The basic data structure we use is an xarray.DataArray, a labelled multi-dimensional array whose key properties are:
values: a numpy.ndarray holding the array’s values;
dims: dimension names for each axis;
coords: a dict-like container of arrays (coordinates) that label each point (e.g., 1-dimensional arrays of numbers, datetime objects or strings);
attrs: a dict to hold arbitrary metadata (attributes).

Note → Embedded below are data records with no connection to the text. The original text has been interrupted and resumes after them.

Simulation summary

B3 F3 O3 [R-3c, No. 167]
functional: r2SCAN+rVV10
calculated energy band gap: 7.75 eV

TlPb2InSe4 [Cmmm]
functional: DFT-r2SCAN
formation enthalpy: -0.65 eV atom⁻¹

strontium rhodium boride SrRh2B2 [I4/mmm, No. 139]
functional: DFT-PBEsol
ρ_calc: 6.71 g/cm³
signed distance to the hull of all other phases (positive above): 29 meV/atom
DOS at the Fermi level: 0.15 per eV per atom

CaSiN2 [P212121]
functional: DFT-r2SCAN
magnetization M: 0.00 μB/atom

Os2Al3 intermetallic [I4/mmm, No. 139]
functional: DFT-r2SCAN
calculated energy band gap: 0.00 eV

Tc3N [P-6m2]
functional: DFT-r2SCAN
line resistivity at 8 nm linewidth and 300 K (square cross-section, r2SCAN): 16.1 μΩ cm

indium niobium bromide InNbBr6 [P312, No. 149], (2-1-13) slab
functional: r2SCAN+rVV10
surface energy γ: 0.16 J/m²

Ba1 Hf1 Nb6 O21 Rb6 [R3, No. 146]
functional: DFT-r2SCAN
formation enthalpy: -2.84 eV atom⁻¹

1. HfSi$_4$C$_5$ (space group R3m, no. 160): MACE-MPA-0 (machine-learned potential) (remark: without LO-TO splitting) highest Γ-point phonon frequency 811 cm^-1
2. Mg2CdZnO4 (space group P3m1): DFT (PBEsol) (remark: without LO-TO splitting) highest Γ-point phonon frequency 610 cm^-1
3. TaMoCo5Ru (space group P4/mmm): DFT (PBEsol) (remark: without LO-TO splitting) highest Γ-point phonon frequency 270 cm^-1
4. Ba$_3$Sc$_2$Bi$_4$ (space group C2/m, no. 12): PET-MAD-S 1.6+D3(BJ) (machine-learned potential) (remark: without LO-TO splitting) highest Γ-point phonon frequency 261 cm^-1
5. Hf$_4$Zr$_2$CoBi$_2$ (space group Amm2, no. 38): DFT (PBEsol) (remark: without LO-TO splitting) highest Γ-point phonon frequency 204 cm^-1
6. HgN$_2$ (space group C2/m, no. 12): DFT (PBEsol) (remark: without LO-TO splitting) highest Γ-point phonon frequency 2343 cm^-1
7. VAu (space group P4/mmm, no. 123): DFT (PBEsol) (remark: without LO-TO splitting) highest Γ-point phonon frequency 236 cm^-1
8. WPdTe3Se (space group P3m1): PET-OMAD-S (machine-learned potential) (remark: without LO-TO splitting) highest Γ-point phonon frequency 216 cm^-1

Let us consider a specific example:
import qnt.data as qndata
futures = qndata.futures.load_data(min_date="2006-01-01")
futures.dims
The output is a tuple:
('field', 'time', 'asset')
The most common operation is to select a specific field as follows:
close_price = futures.sel(field='close')
which will return a structure similar to a pandas DataFrame: a two-by-two matrix with the time coordinate on the y-axis, in ascending order, and the values of the close for all assets on the x-axis.
These data structures can be used for building indicators.

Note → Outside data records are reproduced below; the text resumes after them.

Calculations on WPt5 (space group R32, #155) with DFT (r2SCAN) yield a D(E) averaged from about 0.4 eV below to about 0.4 eV above EF of 0.820 states/eV per atom.

Calculations on a neutral vacant copper site in AgCu2Al4 (space group R-3m, #166) (28-atom host supercell) with r2SCAN+SOC yield a D(E) averaged from about 0.4 eV below to about 0.4 eV above EF of 0.288 states/eV per atom.

Calculations on a (100)-oriented Mg4MnSTe4 surface (space group I-4, #82) (4.9 Å slab) with hybrid DFT (HSE06) yield a theoretical E_gap of 2.18 eV.

With MACE-MPA-0+D3(BJ) (machine-learned potential), we obtain for KHfO3 (space group C2/m, #12) a ΔEf of -2.79 eV per atom.

Calculations on CsCaHCl2 (space group P4/mmm, #123) with PET-MAD-S 1.6 (machine-learned potential) yield a compression modulus of 27 GPa.

Calculations on a neutral vacant potassium site in Cs3KS2 (space group P-4m2, #115) (24-atom host supercell) with r2SCAN+rVV10 yield a net spin magnetic moment per cell of 1 Bohr magnetons and a largest atomic spin magnetic moment of 0.168 Bohr magnetons.

With HSE03, we obtain for the (110) surface of Pd3Te (space group I-4) (14.4 Å film) a theoretical E_gap of 0.00 eV. Measurements on bulk Pd3Te (phase not stated) find a band gap of 0 eV (a metal, no gap).

With HSE03+SOC, we obtain for the (100) surface of CaMgGe (space group Pnma) (18.5 Å film) a theoretical E_gap of 0.30 eV.

Calculations on a neutral vacant silver site in MgPtPdAg (space group Pmmm, #47) (32-atom host supercell) with r2SCAN+D3(BJ) yield a D(E) averaged from about 0.4 eV below to about 0.4 eV above EF of 0.372 states/eV per atom.

With DFT (PBEsol), we obtain for Al substituting for Co in YbCo2 (space group Fd-3m) (1 in 16) (remark: doubtful) a D(E) averaged from about 0.4 eV below to about 0.4 eV above EF of 2.784 states/eV per atom and a net spin magnetic moment per cell of 18.35 Bohr magnetons.

With revTPSS, we obtain for Hg substituting for Au (next to 7 Au and 3 In) in Au7In3 (space group P-3c1) (1 in 42) (remark: doubtful: it includes the strain energy of another functional's geometry) a substitutional energy of 0.47 eV.

With hybrid DFT (HSE06), we obtain for a silicon-on-phosphorus substitution in GaAlPAs (space group P3m1, #156) (1 in every 9 substituted) (remark: doubtful) a net spin magnetic moment per cell of 0.252 Bohr magnetons and a largest atomic spin magnetic moment of 0.021 Bohr magnetons.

Arithmetic operations with a single xarray.DataArray automatically vectorize (like numpy) over all array values:
close_price_100 = close_price/100.0
You can also use any of numpy’s or scipy’s many ufunc functions directly on a DataArray:
import numpy
numpy.log(close_price)
The file qnt/xr_talib.py contains many technical indicators, for example:
import qnt.xr_talib as talib
close_price_sma= talib.SMA(close_price, 2)

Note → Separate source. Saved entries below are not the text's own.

orthorhombic BiSbTe [Pnma] was studied in DFT-PBEsol, where its minimum optical phonon frequency ω$_{min}$ at the Γ point (imaginary modes negative) equals 20.70 1/cm.

Within DFT-PBEsol, tetragonal Cs$_2$ScBr$_5$ [P4/mmm] (remark: without LO-TO splitting) is found to have a highest optical phonon frequency at Γ of 250 1/cm.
Compound & Symmetry & System & Method & Remark & Result & experiment \\
\hline
ordered Mg₀.₂₅Cd₀.₁₂₅Zn₀.₆₂₅O & R3m, No. 160 & +0.75% biaxial strain in the (0001) plane & SevenNet-0 (machine-learned potential) & - & volume 13 Å³/atom & - \\
CoPd₂NiGe₄ & Pm, No. 6 & at 3 GPa & DFT (LDA) & - & lattice constant a 5.481 Å; lattice constant b 3.373 Å; lattice constant c 5.960 Å; density 9.358 g/cm³; mean distance to the nearest neighbour 2.360 Å; shortest distance from Co to its first shell of neighbours 2.347 Å & - \\
3C-SiC & - & - & GW (G₀W₀@PBE) & - & computed band gap 2.2 eV & band gap 2.3 eV (β, sphalerite, 298 K) \\
CuTaO₃ & R-3c, No. 167 & - & PBE+U & doubtful & hole mass (harmonic mean over directions) 2.631 m_e & - \\
marcasite-type FeP2 & Pnnm & +4.5% biaxial strain in the (001) plane & DFT-PBE & - & volume 14 Å³/atom & - \\
LiSbS₂ & C2/c, No. 15 & +0.8% uniaxial strain along [010] & DFT (LDA) & doubtful & energy relative to the unstrained cell 0.303 meV/atom; uniaxial stress, positive in tension 0.634 GPa & - \\
Pb5CdTe6 & C2/m & +2% uniaxial strain along [100], other dimensions held & PET-MAD-S 1.6 (machine-learned potential) & - & energy relative to the unstrained cell 2.607 meV/atom; uniaxial stress, positive in tension 1.200 GPa & - \\
Sr₂HfPbO₆ & Fm-3m, No. 225 & at 4.5 GPa & mBJ & - & computed smallest direct gap 4.314 eV & - \\
ordered W₀.₅Mo₀.₅ & Cmmm, No. 65 & +2% biaxial strain in the (010) plane, other dimensions held & EAM (force field) & - & energy relative to the unstrained cell 25.60 meV/atom; mean in-plane stress, positive in tension 12.36 GPa & - \\
VPBr & - & 2D sheet, +1% biaxial strain in its plane & hybrid DFT (HSE06) & doubtful: a missing or small moment may come from starting with too little spin, or none & largest spin moment on one atom 0.031 μB & - \\
GdCu₆Zn₂In₄ & Immm, No. 71 & - & PBE+U & - & net magnetic moment 0.0 μB/atom & - \\
ScV₂N₂I & P-6m2, No. 187 & - & DFT-PBEsol & - & density 6.141 g/cm³; mean distance to the nearest neighbour 2.135 Å; lattice constant a 3.124 Å; lattice constant c 9.653 Å; mean distance from the I site to its 2 nearest neighbours 2.581 Å & - \\
Zn2Si2S3Te3 & C2/m & - & DFT-PBE & - & density of states within about 0.2 eV of the Fermi level 0.283 states/eV per atom & - \\
MoRu2Al & Fm-3m & - & PET-MAD-S 1.6 (machine-learned potential) & - & lowest optical phonon at the zone centre (negative if imaginary) 134.0 cm⁻¹ & - \\
LuSmTe₂ & R-3m, No. 166 & - & DFT-PBEsol & - & net magnetic moment 1.5 μB/atom & - \\
SrSnO₃ & R-3, No. 148 & -1% uniaxial strain along [0001] & PBE+D3 & - & volume 15 Å³/atom & unstrained SrSnO3 (Pnma): volume 13.07 Å³/atom (diffraction) \\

Optimized version of the indicators based on numba can be found in the qnt/ta folder, for example:
import qnt.ta as qnta
close_price_sma= qnta.sma(close_price, 2)
pandas¶
Here we describe how to work with pandas data structures.
The first step consists in converting the sliced xarray.DataArray into a pandas.DataFrame:
import qnt.data as qntdata
data = qntdata.futures.load_data(tail=365*15)
close= data.sel(field="close").to_pandas()
We can then compute an indicator using standard pandas methods:
close_sma = ((close-close.shift(10))/close.shift(10)).rolling(30).mean()
and define our normalized weights to be:
norm = abs(close_sma).sum(axis=1)
weights= close_sma.div(norm, axis=0)
The final conversion to an xarray.DataArray can be performed simply with:
final_weights = weights.unstack().to_xarray()
In the following table we show some useful wrapper functions for working with pandas structures:
Operator | Python |
---|---|
ts_sum(df, window) |
def ts_sum(df, window=20):
"""
Computes the sum of the values on a rolling basis.
:param df: pandas.DataFrame.
:param window: the rolling window used for the computation.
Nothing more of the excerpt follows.